> **Aim of the task**
Which lines of the entries hold the string "Imma"? Copy each one.
** Data shown follows **
Relaxed structures: Fm-3m VN(100) on I41/amd Mo2N(001)

2 cells of VN(100) on 1 of Mo2N(001), with [010] along [100]; the film is strained by +3.8% and +3.8% in the plane and −1.8% along its normal. The learned potential PET-MAD placed the film on the substrate, for up to three pairs of terminations. DFT then relaxed up to 6 Å on each side of the interface, with the rest of the substrate held and the rest of the film rigid, and the same atoms of each slab alone.

The interface (12 Mo, 18 N and 12 V atoms), relaxed in r2SCAN+rVV10:
42
Lattice="4.2552 0 0 0 4.2552 0 0 0 35.84" pbc="T T F"
N 4.229 2.052 6.825
Mo 2.103 2.256 7.12
Mo 4.241 4.224 7.168
Mo 2.104 0.007 8.877
Mo 4.226 2.08 8.995
N 2.089 2.107 9.117
Mo 4.221 0.022 10.922
N 2.077 0.001 11.003
Mo 2.145 2.131 11.187
Mo 4.254 2.127 12.839
N 0.029 4.25 13.021
Mo 2.159 4.252 13.088
N 0.001 2.134 14.892
Mo 2.133 2.13 14.872
Mo 0.077 0.003 15.133
Mo 2.22 0.006 16.902
N 2.306 2.124 16.936
Mo 0.164 2.158 17.007
N 2.189 0.074 18.953
N 4.176 2.124 19.017
V 1.951 2.307 18.956
V 0.105 4.211 18.996
N 0.015 0.045 20.944
N 2.171 2.119 20.933
V 0.134 2.229 20.982
V 2.082 4.168 21.008
N 4.22 2.107 22.942
V 2.003 2.349 22.935
N 2.236 0.123 22.952
V 0.208 4.137 22.957
N 0.026 0.053 24.914
V 2.153 0.053 24.914
V 0.026 2.181 24.914
N 2.153 2.181 24.914
N 2.165 0.057 26.922
N 0.038 2.185 26.922
V 0.041 0.059 26.988
V 2.169 2.186 26.988
V 2.158 0.056 28.78
V 0.03 2.183 28.78
N 0.034 0.057 28.994
N 2.161 2.184 28.994

The slab of I41/amd Mo2N(001) alone (12 Mo and 6 N atoms), relaxed in r2SCAN+rVV10:
18
Lattice="4.2552 0 0 0 4.2552 0 0 0 24" pbc="T T F"
N 4.229 2.052 6.824
Mo 2.103 2.256 7.119
Mo 4.241 4.224 7.166
Mo 2.104 0.007 8.875
Mo 4.226 2.08 8.993
N 2.089 2.107 9.115
Mo 4.221 0.022 10.92
N 2.077 0.001 11.001
Mo 2.145 2.131 11.185
Mo 4.247 2.132 12.8
N 0.002 0.002 13.007
Mo 2.131 4.252 13.079
N 4.252 2.116 14.889
Mo 2.127 2.112 15.017
Mo 0.01 4.253 15.147
Mo 2.134 4.253 16.8
Mo 0.009 2.135 16.893
N 2.136 2.123 17.173

The strained slab of Fm-3m VN(100) alone (12 N and 12 V atoms), relaxed in r2SCAN+rVV10:
24
Lattice="4.2552 0 0 0 4.2552 0 0 0 24" pbc="T T F"
N 0.207 2.107 6.936
N 2.299 4.199 6.935
V 2.221 2.183 7.16
V 0.283 4.122 7.16
N 0.119 0.028 9.005
N 2.384 2.019 9.005
V 0.323 2.223 9.021
V 2.181 4.081 9.018
N 2.363 0.008 11.003
N 0.141 2.041 11.003
V 2.188 2.218 10.991
V 0.319 4.087 10.992
V 0.182 2.086 12.975
N 2.31 2.086 12.975
N 0.182 4.214 12.975
V 2.31 4.214 12.975
N 0.195 2.091 14.984
V 2.325 2.091 15.049
V 0.198 4.219 15.049
N 2.322 4.218 14.984
V 0.187 2.089 16.842
V 2.315 4.216 16.842
N 2.318 2.09 17.055
N 0.19 4.217 17.055

Relaxed structures: RbBiO3

A uniaxial stress strained RbBiO3 along [110]. Positive strain is tensile. Indices refer to the conventional cell of the ordered crystal (Pm-3m). The atoms and the rest of the lattice relaxed, so that the only stress is the imposed one.

RbBiO3 (Pm-3m), -0.8% uniaxial strain along [110], relaxed in PBEsol (Quantum ESPRESSO):
{"group": "Cmmm", "cell": {"a": 5.982, "b": 6.05, "c": 4.267}, "sites": [["Bi", "2c", 0, 0.5, 0.5], ["O", "2b", 0, 0.5, 0], ["O", "4f", 0.25, 0.25, 0.5], ["Rb", "2a", 0, 0, 0]]}

RbBiO3 (Pm-3m), -1.6% uniaxial strain along [110], relaxed in PBEsol (Quantum ESPRESSO):
{"group": "Cmmm", "cell": {"a": 5.934, "b": 6.07, "c": 4.27}, "sites": [["Bi", "2c", 0, 0.5, 0.5], ["O", "2b", 0, 0.5, 0], ["O", "4f", 0.25, 0.25, 0.5], ["Rb", "2a", 0, 0, 0]]}

RbBiO3 (Pm-3m), -2.4% uniaxial strain along [110], relaxed in PBEsol (Quantum ESPRESSO):
{"group": "Cmmm", "cell": {"a": 5.885, "b": 6.092, "c": 4.273}, "sites": [["Bi", "2c", 0, 0.5, 0.5], ["O", "2b", 0, 0.5, 0], ["O", "4f", 0.25, 0.25, 0.5], ["Rb", "2a", 0, 0, 0]]}

RbBiO3 (Pm-3m), -2.4% uniaxial strain along [110], other dimensions held, relaxed in PBEsol (Quantum ESPRESSO):
{"group": "Cmmm", "cell": {"a": 5.885, "b": 6.03, "c": 4.264}, "sites": [["Bi", "2c", 0, 0.5, 0.5], ["O", "2b", 0, 0.5, 0], ["O", "4f", 0.25, 0.25, 0.5], ["Rb", "2a", 0, 0, 0]]}

Relaxed structures: Pb2Cd2SeTe3

In Pb2Cd2SeTe3, every Cd atom was replaced by Zn or Hg. Each began in the structure of Pb2Cd2SeTe3, and the atoms and the lattice relaxed within its symmetry.

Pb2Cd2SeTe3 (Pmm2), unstable to distortion according to a learned potential, relaxed in PBEsol (VASP):
{"group": "Pmm2", "cell": {"a": 4.337, "b": 6.183, "c": 8.634}, "sites": [["Cd", "1b", 0, 0.5, 0.9903], ["Cd", "1c", 0.5, 0, 0.2452], ["Pb", "1b", 0, 0.5, 0.5119], ["Pb", "1c", 0.5, 0, 0.7514], ["Se", "1d", 0.5, 0.5, 0.7718], ["Te", "1a", 0, 0, 0.0131], ["Te", "1a", 0, 0, 0.4802], ["Te", "1d", 0.5, 0.5, 0.2362]]}

Pb2Zn2SeTe3 (Pmm2), unstable to distortion according to a learned potential, relaxed in PBEsol (VASP):
{"group": "Pmm2", "cell": {"a": 4.128, "b": 6.09, "c": 8.469}, "sites": [["Pb", "1b", 0, 0.5, 0.5158], ["Pb", "1c", 0.5, 0, 0.747], ["Se", "1d", 0.5, 0.5, 0.7984], ["Te", "1a", 0, 0, 0.0186], ["Te", "1a", 0, 0, 0.4563], ["Te", "1d", 0.5, 0.5, 0.2314], ["Zn", "1b", 0, 0.5, 0.9964], ["Zn", "1c", 0.5, 0, 0.2362]]}

Pb2Hg2SeTe3 (Pmm2), unstable to distortion according to a learned potential, relaxed in PBEsol (VASP):
{"group": "Pmm2", "cell": {"a": 4.367, "b": 6.134, "c": 8.661}, "sites": [["Hg", "1b", 0, 0.5, 0.0008], ["Hg", "1c", 0.5, 0, 0.2411], ["Pb", "1b", 0, 0.5, 0.5205], ["Pb", "1c", 0.5, 0, 0.7465], ["Se", "1d", 0.5, 0.5, 0.7629], ["Te", "1a", 0, 0, 0.0047], ["Te", "1a", 0, 0, 0.4813], ["Te", "1d", 0.5, 0.5, 0.2421]]}

Pb2Zn2SeTe3 (Pmm2), held on the lattice of Pb2Cd2SeTe3, relaxed in r2SCAN (VASP):
{"group": "Pmm2", "cell": {"a": 4.384, "b": 6.284, "c": 8.76}, "sites": [["Pb", "1b", 0, 0.5, 0.4862], ["Pb", "1c", 0.5, 0, 0.7665], ["Se", "1d", 0.5, 0.5, 0.8066], ["Te", "1a", 0, 0, 0.0222], ["Te", "1a", 0, 0, 0.4617], ["Te", "1d", 0.5, 0.5, 0.2402], ["Zn", "1b", 0, 0.5, 0.9595], ["Zn", "1c", 0.5, 0, 0.2571]]}

Pb2Zn2SeTe3 (Pmm2), held on the lattice of Pb2Cd2SeTe3, relaxed in PBEsol (VASP):
{"group": "Pmm2", "cell": {"a": 4.344, "b": 6.185, "c": 8.626}, "sites": [["Pb", "1b", 0, 0.5, 0.4976], ["Pb", "1c", 0.5, 0, 0.7556], ["Se", "1d", 0.5, 0.5, 0.8059], ["Te", "1a", 0, 0, 0.023], ["Te", "1a", 0, 0, 0.4619], ["Te", "1d", 0.5, 0.5, 0.2389], ["Zn", "1b", 0, 0.5, 0.9741], ["Zn", "1c", 0.5, 0, 0.243]]}
Relaxed surfaces of MgHf3N (P-3m1)

Miller indices refer to the conventional cell with roughly a = 3.2 Å, c = 20.3 Å. A slab's termination, or an adsorbate's site, needn't be the most stable one. Unless it was free, the lattice is the bulk crystal's, which may come from another functional.

A (0001) slab (6 Hf, 2 Mg and 2 N atoms), relaxed in r2SCAN:
10
Lattice="3.2198 0 0 -1.6099 2.7884 0 0 0 32.7475" pbc="T T F"
Mg 0 1.859 7.487
Hf 1.61 0.929 10.02
N 0 0 11.25
Hf 0 1.859 12.551
Hf 1.61 0.929 15.132
Hf 0 1.859 17.616
Hf 1.61 0.929 20.197
N 0 0 21.498
Hf 0 1.859 22.728
Mg 1.61 0.929 25.26

Relaxed point defects in Nb3S4 (Pnnm)

Each is one defect in a periodic cell, named by the atoms that it adds and removes. Nearby atoms may have rearranged, and its site needn't be the most stable one. Unless it was free, the lattice is the bulk crystal's, which may come from another functional.

One interstitial He atom (HeNb24S32, net moment 0.3 μB), relaxed in r2SCAN+rVV10 with the lattice free:
57
Lattice="0.0017 5.8122 6.5831 -12.8733 -5.816 0 -25.75 -23.2564 0" pbc="T T T"
S -24.055 -21.446 0.014
S -27.407 -19.369 0.014
S -11.2 -9.799 0.007
S -14.512 -7.76 0.007
Nb -25.732 -17.494 0.141
Nb -12.853 -5.881 0.141
S -33.795 -24.323 1.649
S -30.541 -22.308 1.649
S -27.348 -22.217 1.618
Nb -28.965 -20.348 1.632
S -24.114 -18.598 1.618
Nb -22.495 -14.655 1.626
S -20.919 -12.695 1.65
S -17.667 -10.679 1.65
S -14.474 -10.588 1.624
Nb -16.09 -8.719 1.626
S -11.239 -6.97 1.624
Nb -9.621 -3.027 1.632
Nb -19.294 -14.594 1.797
Nb -6.419 -2.964 1.797
Nb -25.728 -17.508 3.111
Nb -12.857 -5.867 3.111
S -24.071 -15.616 3.249
S -14.515 -7.758 3.249
Nb -35.384 -23.386 3.278
S -27.371 -19.403 3.256
S -30.557 -19.317 3.291
Nb -28.953 -17.449 3.275
S -20.905 -15.692 3.288
Nb -22.506 -11.741 3.275
S -17.68 -7.682 3.288
S -8.029 -4.058 3.291
S -11.215 -3.971 3.256
Nb -3.201 0.011 3.278
Nb -32.167 -20.41 4.764
Nb -19.292 -8.78 4.764
S -27.327 -16.487 4.933
He -25.729 -14.595 4.939
Nb -22.528 -14.648 4.926
S -24.132 -12.703 4.933
S -20.933 -12.707 4.901
S -17.653 -10.668 4.901
Nb -16.057 -8.727 4.926
S -14.409 -4.822 4.931
Nb -9.664 -3.019 4.925
S -11.3 -1.112 4.931
S -8.06 -1.084 4.901
S -4.775 0.966 4.901
Nb -3.172 2.901 4.925
S -30.623 -19.361 6.557
Nb -28.993 -17.456 6.568
Nb -22.466 -11.735 6.568
S -20.836 -9.83 6.557
S -17.746 -7.726 6.559
Nb -16.116 -5.81 6.565
Nb -9.593 -0.124 6.565
S -7.963 1.792 6.559

Relaxed crystal structures

BaRuO4 (P21), relaxed in r2SCAN:
{"group": "P2_1", "cell": {"a": 7.139, "b": 5.474, "c": 5.102, "beta": 109.42}, "sites": [["Ba", "2a", 0.2778, 0.537, 0.1068], ["Ru", "2a", 0.1915, 0.0208, 0.527], ["O", "2a", -0.0113, 0.8852, 0.6053], ["O", "2a", 0.8394, 0.5243, 0.8322], ["O", "2a", 0.3623, -0.2336, 0.6282], ["O", "2a", 0.6428, 0.7336, 0.2539]]}

BaRuO4 (I-42m), relaxed in r2SCAN:
{"group": "I-42m", "cell": {"a": 5.616, "c": 7.028}, "sites": [["Ba", "2a", 0, 0, 0], ["Ru", "2b", 0, 0, 0.5], ["O", "8i", 0.1788, 0.1788, 0.3493]]}

BaRuO2N (Imma), relaxed in r2SCAN:
{"group": "Imma", "cell": {"a": 5.532, "b": 8.436, "c": 5.515}, "sites": [["Ba", "4a", 0, 0, 0], ["Ru", "4e", 0, 0.25, 0.5291], ["O", "4b", 0, 0, 0.5], ["O", "4c", 0.25, 0.25, 0.25], ["N", "4d", 0.25, 0.25, 0.75]]}

BaRu2O6 (Fm-3m), relaxed in r2SCAN:
{"group": "Fm-3m", "cell": {"a": 7.755}, "sites": [["Ba", "4a", 0, 0, 0], ["Ru", "8c", 0.25, 0.25, 0.25], ["O", "24d", 0, 0.25, 0.25]]}

BaRuO4 (Cc), relaxed in r2SCAN:
{"group": "Cc", "cell": {"a": 6.595, "b": 9.563, "c": 6.853, "beta": 113.67}, "sites": [["Ba", "4a", 0.519, 0.1538, 0.051], ["Ru", "4a", -0.0052, 0.0141, 0.0004], ["O", "4a", -0.0201, 0.1051, 0.2509], ["O", "4a", 0.0176, 0.1724, 0.8858], ["O", "4a", 0.2534, 0.9334, 0.1521], ["O", "4a", 0.7284, 0.9413, 0.9484]]}

Ba2Ru2O7 (C2), relaxed in r2SCAN:
{"group": "C2", "cell": {"a": 10.081, "b": 5.126, "c": 6.761, "beta": 103.52}, "sites": [["Ba", "4c", 0.1278, 0.656, 0.3418], ["Ru", "4c", 0.1222, 0.0676, 0.9339], ["O", "2a", 0, 0.7878, 0], ["O", "4c", 0.0633, 0.1959, 0.1891], ["O", "4c", 0.2773, 0.877, 0.1006], ["O", "4c", 0.8619, 0.9191, 0.3091]]}

BaRu2O5F2 (C2), relaxed in r2SCAN:
{"group": "C2", "cell": {"a": 9.856, "b": 5.035, "c": 5.634, "beta": 102.11}, "sites": [["Ba", "2b", 0, 0.625, 0.5], ["Ru", "4c", 0.8634, 0.0367, 0.946], ["O", "2a", 0, 0.7469, 0], ["O", "4c", -0.007, 0.167, 0.2237], ["O", "4c", 0.7467, 0.8429, 0.1014], ["F", "4c", 0.2365, 0.8849, 0.366]]}

BaRu2O7 (C2), relaxed in r2SCAN:
{"group": "C2", "cell": {"a": 9.767, "b": 4.956, "c": 5.709, "beta": 102.97}, "sites": [["Ba", "2b", 0, 0.625, 0.5], ["Ru", "4c", 0.8556, 0.0377, 0.9042], ["O", "2a", 0, 0.7578, 0], ["O", "4c", -0.0078, 0.17, 0.2203], ["O", "4c", 0.7412, 0.8481, 0.0987], ["O", "4c", 0.2302, 0.8733, 0.3593]]}

BaRu2O5Cl2 (C2), relaxed in r2SCAN:
{"group": "C2", "cell": {"a": 9.97, "b": 5.225, "c": 6.711, "beta": 86.15}, "sites": [["Ba", "2b", 0, 0.47, 0.5], ["Ru", "4c", 0.1291, 0.0805, 0.04], ["O", "2a", 0, 0.8119, 0], ["O", "4c", 0.9611, 0.215, 0.1799], ["O", "4c", 0.7305, 0.8826, 0.0711], ["Cl", "4c", 0.1829, 0.9438, 0.3731]]}

BaRu2O5F2 (C2), relaxed in r2SCAN:
{"group": "C2", "cell": {"a": 9.935, "b": 4.822, "c": 5.906, "beta": 103.11}, "sites": [["Ba", "2b", 0, 0.625, 0.5], ["Ru", "4c", 0.8449, -0.0071, 0.8998], ["O", "2a", 0, 0.7534, 0], ["F", "4c", 0.9939, 0.1622, 0.244], ["O", "4c", 0.7272, 0.848, 0.0872], ["O", "4c", 0.2385, 0.8662, 0.3674]]}

BaRu2O5F2 (C2), relaxed in HSE06:
{"group": "C2", "cell": {"a": 9.84, "b": 5.055, "c": 5.687, "beta": 101.68}, "sites": [["Ba", "2b", 0, 0.625, 0.5], ["Ru", "4c", 0.8636, 0.0439, 0.9479], ["O", "2a", 0, 0.7604, 0], ["O", "4c", 0.9912, 0.174, 0.218], ["O", "4c", 0.7478, 0.8476, 0.1004], ["F", "4c", 0.2335, 0.8973, 0.3605]]}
** End of Data shown **
> **Output for this task**
BaRuO2N (Imma), relaxed in r2SCAN:
{"group": "Imma", "cell": {"a": 5.532, "b": 8.436, "c": 5.515}, "sites": [["Ba", "4a", 0, 0, 0], ["Ru", "4e", 0, 0.25, 0.5291], ["O", "4b", 0, 0, 0.5], ["O", "4c", 0.25, 0.25, 0.25], ["N", "4d", 0.25, 0.25, 0.75]]}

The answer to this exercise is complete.